The published version is here:
Journal of Visual Culture 2011 vol. 10 no. 2. 269-271
http://vcu.sagepub.com/content/10/2/269
DOI: 10.1177/1470412911413187a
(purchase or subscription necessary)

Friday, 16 September 2011

Three issues in mapping Time to a line


I have just submitted an article to a design journal. It is concerned with just one topic: the mapping of time to a line. It is a plea for designers and others to take more seriously the following issues:

  1. If time is mapped to a line, on which axis of the graphic surface should it lie? And in which direction should later times lie in relation to earlier: what is the direction of travel? Is there a solution to these questions that is the most natural, the best - or simply right?
  2. How does time map to dimension; what model of time does such mapping presuppose? There is an indefinite number of possible mappings but, in practice, the principal options tend to be (1) strict linearity where equal space stands for equal time, (2) mathematically consistent non-linearity such as a logarithmic scale, usually giving more space to most recent time, (3) scaling which divides time into periods, each of which is linear but where the more recent periods are on a larger scale than those more distant. There are also examples of a more pragmatic approach, where the space allotted is adjusted to accommodate the density of events.
  3. Calibration. There are several reasons why different measures of time may be needed. One is to reflect the varied cultures of the users (see figure). Within a single culture there may be rival dating schemes because of differing scholarly opinion. And it may simply be useful to have more than one calibration of a chart, for example dates counted forwards from a point in history to our own time as well as dates counted backwards from the present day.
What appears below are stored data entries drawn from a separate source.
First-principles data

Calculations on beta-ZnCePO ((10-10)-plane biaxial strain: -0.75%) with mBEEF yield a magnetic moment per atom of 0.25 μB/atom.
With PBEsol+SOC, we obtain for CeP5 [#11] a magnetic moment per atom of 0.01 μB/atom.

DFT results

- Rb2LiZrOF5 (I4mm): DFT-PBEsol C33 44.01 GPa, C44 24.85 GPa, VRH Poisson's ratio 0.302, vL (polycrystal) 3.839 km s⁻¹, transverse acoustic velocity vT in polycrystalline form 2.046 km s⁻¹, θD from the mean sound velocity 274.6 K
- Ba2ScO3 (Immm): HISS cell volume per atom 18.2 A^3/atom
- LiNbRhTl (F-43m): WC cell volume per atom 15.9 A^3/atom
- MgHfAu2Si2 (P-6m2): DFT (r2SCAN) cell volume per atom 17.3 A^3/atom
- Y2CuSn (P4/mmm): hybrid DFT (HSE06) (remark: without LO-TO splitting) highest-frequency Γ mode without LO–TO splitting 195 cm^-1
- CaPtAl2 (R3m): DFT (r2SCAN) ab-plane electron-phonon resistivity at 300 K 11.71 μΩ·cm, c-axis electron-phonon resistivity at 300 K 25.97 μΩ·cm, electron-phonon coupling constant λ 0.391, electronic MFP λe (T = 300 K) 10.87 nm
- Si2STeSe2 (Cm): PET-OMAD-S+D3(BJ) (machine-learned potential) ΔHf -0.33 eV/atom
- TiSnO4 (Cmmm): hybrid DFT (HSE06) frequency of the highest optical mode at Γ in the computed cell 800.2 cm^-1
- Zr2SSeTe2 (P3m1): rVV10 cell volume per atom 28.0 A^3/atom
- half-Heusler YPdSb (F-43m): PBEsol on HSE06 bands + SOC one-third of the trace of the electron mobility tensor at 300 K 116.7 cm²/(V s), isotropically averaged hole mobility (T = 300 K) 1274 cm²/(V s)
- ZrSe (P4/nmm): HSE12 density of electronic states g(E) within roughly 0.4 eV on either side of the Fermi level 0.458 states/eV per atom
- α-GeSe, (001) in-plane biaxial strain of -1%: rVV10 (remark: without LO-TO splitting) highest-frequency Γ mode without LO–TO splitting 213 cm^-1 [experimental value: unstrained GeSe (gamma, hexagonal layered, P63mc): highest zone-centre phonon = 269 cm⁻¹ (Raman spectroscopy)]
When HfCuGa (P63/mmc) is calculated with r2SCAN meta-GGA, the density is 10.84 g/cm³, the energy above competing phases is 44 meV/atom, the cohesive energy is 4.82 eV/atom and the states at Fermi level is 0.63 per eV per atom.
When Ti2SiC (P63/mmc) is calculated with r2SCAN meta-GGA, the bulk modulus is 174 GPa.
When Pb2CoWO6 (C2/m, #12) is calculated with r2SCAN+rVV10, the electron effective mass is 1.38 electron masses.
We ran HSE06+D3 on Cd2ZnSe2S (Cmc21, #36) and found that its calculated band gap is 2.09 eV.
We ran DD-r2SCANH with spin-orbit coupling on Ag2ZnSnSeS3 (Cm, #8) and found that its excess of the least direct gap over the band gap by DD-r2SCANH is 0.00 eV.
When RbB3O5 (P212121) is calculated with r2SCAN meta-GGA, the shear modulus is 21 GPa and the Young's modulus is 50 GPa.
We ran r2SCAN+rVV10 on CsNi(SCN)3 (P21/c, #14) and found that its magnetic moment is 0.00 μB per atom.
We ran DFT-LDA on MnP-type NiSi (Pnma, #62) and found that its bulk modulus is 195 GPa. As measured, it has a bulk modulus of 165 GPa (powder, 300 K, synchrotron X-ray diffraction in a diamond anvil cell).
Calculated properties

When Fe2Co2Cu5Au3 (Cm) is calculated with PBEsol+DMFT, the largest paramagnetic-state d-shell local moment at long times is 2.501 Bohr magnetons and the max. instantaneous d moment is 2.706 Bohr magnetons. When AgNi2SbTe4 (#121) is calculated with DFT (PBEsol), the elastic constant C33 is 71.69 GPa, the elastic constant C44 is 10.47 GPa, the Voigt-Reuss-Hill Poisson ratio ν_VRH is 0.424, the polycrystalline longitudinal sound velocity is 3.346 km s⁻¹, the transverse sound velocity v_t of the polycrystalline aggregate is 1.214 km s⁻¹ and the θ_D from the mean sound velocity is 136.4 K.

Calculated properties

Crystal & Symmetry & Case & Functional & ΔE_sub [eV] \\
\hline
ZnSiP2 & R3m & Ge substituting for P (next to 1 Si and 3 Zn), 1 in 14 & SevenNet-0 (machine-learned potential) & 0.79 \\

Calculated properties

With r2SCAN, we obtain for La2Fe2GeSi (P4mm) a calculated band gap of 0.00 eV.

With r2SCAN+rVV10, we obtain for Cs2RbNpCl6 (P21/c) a Np spin moment magnitude (with SOC) of 3.55 μB and a net μ_spin (SOC) of 3.88 μB per formula unit.

With r2SCAN+rVV10, we obtain for TmOI (P4/nmm) a formation energy from the elements of -3.10 eV atom⁻¹.

Calculations on CaRh6As4 (P-6m2) with r2SCAN yield a Rh 4d orbital occupancy per atom of 8.3, a centroid of the occupied Rh 4d PDOS (EF = 0) of -2.92 eV, an As 4s orbital occupancy per atom of 1.6, a centroid of the occupied As 4s PDOS (EF = 0) of -12.46 eV, an As 4p orbital occupancy per atom of 3.5 and a centroid of the occupied As 4p PDOS (EF = 0) of -5.00 eV.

Simulation summary

formula & symmetry & theory & nearest neighbours (Pt–Ge) [Å] & nearest neighbours (Ir–Ge) [Å] & nearest neighbours (Y–Ge) [Å] \\
\hline
YIrPtGe2 & P4/nmm & r2SCAN & 2.43 & 2.47 & 3.18 \\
First-principles data

With r2SCAN meta-GGA, we obtain for Fe4 Mn1 Si3 (Amm2) a nearest neighbours (Fe–Fe) of 2.32 Å, a nearest neighbours (Fe–Si) of 2.32 Å and a nearest neighbours (Mn–Si) of 2.40 Å.
With r2SCAN meta-GGA, we obtain for Ac1 Be1 N3 Th1 (P21/m) a volume of 16.1 Å³ per atom.
With r2SCAN+rVV10, we obtain for Cr4SnTe8 (R-3m) an energy of formation of -0.34 eV per atom.
With r2SCAN meta-GGA, we obtain for Ni7 Ta3 (P-1) a states at Fermi level with spin-orbit coupling of 0.63 per eV per atom and a cohesive energy with spin-orbit coupling of 5.76 eV/atom.
Calculations on Ga16 La4 Rh3 (P4/mmm) with r2SCAN meta-GGA yield a permittivity at 633 nm (ε1) of -0.15 and a permittivity at 633 nm (ε2) of 27.
Calculations on Ca4Ag2N (I41/amd) with r2SCAN meta-GGA yield an absorption of a small sphere in water (400 to 700 nm) of 30 μm²/μm³ and an absorption of a small sphere in water (700 to 1350 nm) of 17 μm²/μm³.
Calculations on Co1 Ge1 S1 (P21) with r2SCAN meta-GGA yield an electron mass (at 6° from [101]) of 1.1 m_e, an electron mass (at 5° from [10−1]) of 2.0 m_e and an electron mass (along b) of 4.0 m_e.
With r2SCAN meta-GGA, we obtain for P2 S1 Sc3 (P-3m1) a mean Bader basin volume (Sc) of 10.6 Å³, a mean Bader basin volume (P) of 26.7 Å³ and a mean Bader basin volume (S) of 25.8 Å³.
Calculations on Na2SiO2(OH)2·4H2O (P-1) with r2SCAN + SOC yield a r2SCAN gap with the coupling of 5.24 eV.
With r2SCAN+U, we obtain for Ba1 Dy1 Fe4 O7 (P21) a hole mass (along b) of 17 m_e and a hole mass (at 10° from a) of 39 m_e.
With r2SCAN+rVV10 shifted to the HSE06 gap, we obtain for HgCd2Te2Se (Cmc21) a refractive index at long wavelengths of 2.82, an electronic permittivity of 7.94, a refractive index at 589 nm of 3.01, a birefringence at long wavelengths of 0.024, a birefringence at 589 nm of 0.051 and an onset of direct absorption at 1 per μm of 1.08 eV.
Calculations on Ir1 Sn1 Yb1 (P-62m) with r2SCAN meta-GGA yield an interband ε2 (3 eV) of 14 and an interband ε2 (5 eV) of 8.9.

formula  symmetry  case  functional  remark  result  observed
CsCl-type ScRu  -  uniaxial strain ∥ [110]: -3%  DFT-PBEsol  -  mass per unit volume 7.686 g/cc; mean nearest-neighbour distance 2.697 Å; smallest first-neighbour distance of ruthenium 2.697 Å; longest Ru–X distance (X = first-shell neighbor) 2.777 Å; average strain perpendicular to the loading direction 1.094 %  unstrained ScRu (B2, Pm-3m): density = 7.4 g/cm³
Ta3NbAs3P  C2, #5  biaxial ε∥ = +0.8%, (001) plane  DFT-PBE  -  longest As–X distance (X = first-shell neighbor) 2.666 Å; εzz (z normal to the (001) plane) -0.323 %  -
PtCo4Al7  Pmmm, #47  -  DFT-PBEsol  -  DOS near EF (about ±0.4 eV) 0.543 states/eV per atom  -
SnSi4C5  Cm  -0.5% uniaxial strain along [010]  PET-OMAD-S (machine-learned potential)  -  elastic strain energy 0.317 meV/atom; stress along the uniaxial loading direction (positive for tension) -1.820 GPa  -
Fe5Pt2  C2/m, #12  cell parameters taken from Fe5Ni2  DFT-PBEsol  doubtful  magnetization M 0.24 μ_B/atom  -
Ge3Si5  P3m1  -0.5% biaxial strain in the (0001) plane  DFT-PBEsol  -  elastic strain energy 0.735 meV/atom; mean in-plane stress (negative in compression) -1.080 GPa  -
Sn4ZnO5  R-3m, #166  -  DFT-PBEsol  -  calculated band gap 0.00 eV  -
LuAuSn  F-43m  -  MACE-MPA-0 (machine-learned potential)  -  E_f -0.82 eV/atom  -
Hf2TiSnO8  Immm, #71  uniaxial strain ∥ [010]: +1.5%  DFT-PBEsol  -  CBM effective mass 0.71 m_e  -
WRu3  P63/mmc  -  DFT-PBEsol  -  calculated band gap 0.00 eV  -
rhombohedral BaTiO3  R3m  -  DFT (LDA)  -  E_f -3.48 eV/atom  BaTiO3 (P4mm): formation enthalpy = -1659.8 kJ/mol (298 K)
Al4P2AsSb  P-42m, #111  -3.6% strain along [110], no Poisson relaxation  PBE+D3  -  elastic strain energy 13.26 meV/atom; stress along the uniaxial loading direction (positive for tension) -5.105 GPa  -
SrCaAsI  Pmm2  -0.5% biaxial strain in the (001) plane  DFT-r2SCAN  -  longest Ca–X distance (X = first-shell neighbor) 2.789 Å  -
L12 NbRh3  -  -  DFT-PBE  -  lowest ω_opt(Γ) (< 0 if imaginary) 142.5 1/cm  -
InGa4ScN6  Cm, #8  -  PET-OMAD-S (machine-learned potential)  -  E_f -0.66 eV/atom  -
CdHgBr2I2  P-4m2  -  PBE+D3(BJ)  doubtful  mh* (harmonic average over directions) 0.670 m_e  -
boron phosphide  P6_3mc, #186  cell parameters taken from BAs  LAK  -  calculated minimum direct energy gap 2.940 eV  BP (F-43m): smallest direct gap = 4.25 eV (film, photo- and electroreflectance)
InBN2  P3m1, #156  -  GW (G0W0 from PBE)  -  calculated band gap 1.60 eV  -
SiGe3O8  C2  +3% uniaxial strain along [100]  optB88-vdW  -  CBM effective mass 0.50 m_e  -
Zn6SnPbO2  Fm-3m, #225  -  SevenNet-0 (machine-learned potential)  without LO-TO splitting  maximum zone-center phonon frequency (no LO-TO splitting) 183 1/cm  -
RuCo2Ni2Si10  I4mm, #107  biaxial ε∥ = -0.75%, (001) plane  DFT-PBEsol  -  εzz (z normal to the (001) plane) 0.981 %  -
Na2VF6  P-3m1, #164  -  DFT-r2SCAN  -  DOS near EF (about ±0.2 eV) 0.578 states/eV per atom; DOS spin polarization near EF 100 %; maximum local spin moment 0.992 μ_B  -
TiLi2Al  Fm-3m  -  MACE-MPA-0 (machine-learned potential)  -  polycrystalline shear modulus in the Voigt-Reuss-Hill approximation 52.15 GPa; E_Hill 117.8 GPa; elastic stiffness constant C11 92.85 GPa; elastic stiffness constant C12 33.15 GPa; elastic stiffness constant C44 75.76 GPa; Poisson's ratio (Hill) 0.130  -
Cd2SO  P4/mmm, #123  biaxial ε∥ = +0.5%, (110) plane  PET-OMat-S (machine-learned potential)  -  average volume per atom 17.5 Å3/atom  -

According to MS0, tetragonal Ti$_{2}$Au$_{2}$AlTl [P$\bar{4}$m2] has an energy relative to the composition-weighted average of TiAuAl and TiAuTl in their F$\bar{4}$3m forms of -6.505 meV/atom.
## orthorhombic SrCaMgP<sub>2</sub> (space group #36), at a temperature of 600 K
r2SCAN+rVV10 results
median free path (heat carriers): 16 nm
median speed (heat carriers): 2.9 km/s
median lifetime (heat carriers): 5.0 ps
DFT results

Within r²SCAN, CuMn2InS4 (Pm) is found to have a volume of 21 A^3/atom.
Cs2Te3 (Cmc21) was studied in r²SCAN+rVV10, where its volume equals 45 A^3/atom.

A bronze cannon cast in France in March/April 1795AD. Rather than using 'our' Gregorian calendar, it bears the French Republican date: month Germinal in Revolutionary Year 3. Neither at present, nor in history, is the Gregorian the only calendar. Photographed at St Michael’s Mount, Cornwall, UK, 2008. Photo: Stephen Boyd Davis.
As usual, I argue in the article that current thinking and practice is pretty rudimentary compared with the sophistication of early chronographers in the eighteenth century. Working through evidence that there are no right answers to the questions above, I propose some principles for approaching the questions and offer a research agenda.

If the article is published, it should come out some time next year. I'll put a few snippets from it here in the coming months, including a discussion of Nicole Oresme (c. 1320-5 - July 11, 1382) who may have been the first to draw time as a line.

Link: Wikipedia article on the French Republican Calendar (which also tells you what today's date is in that calendar).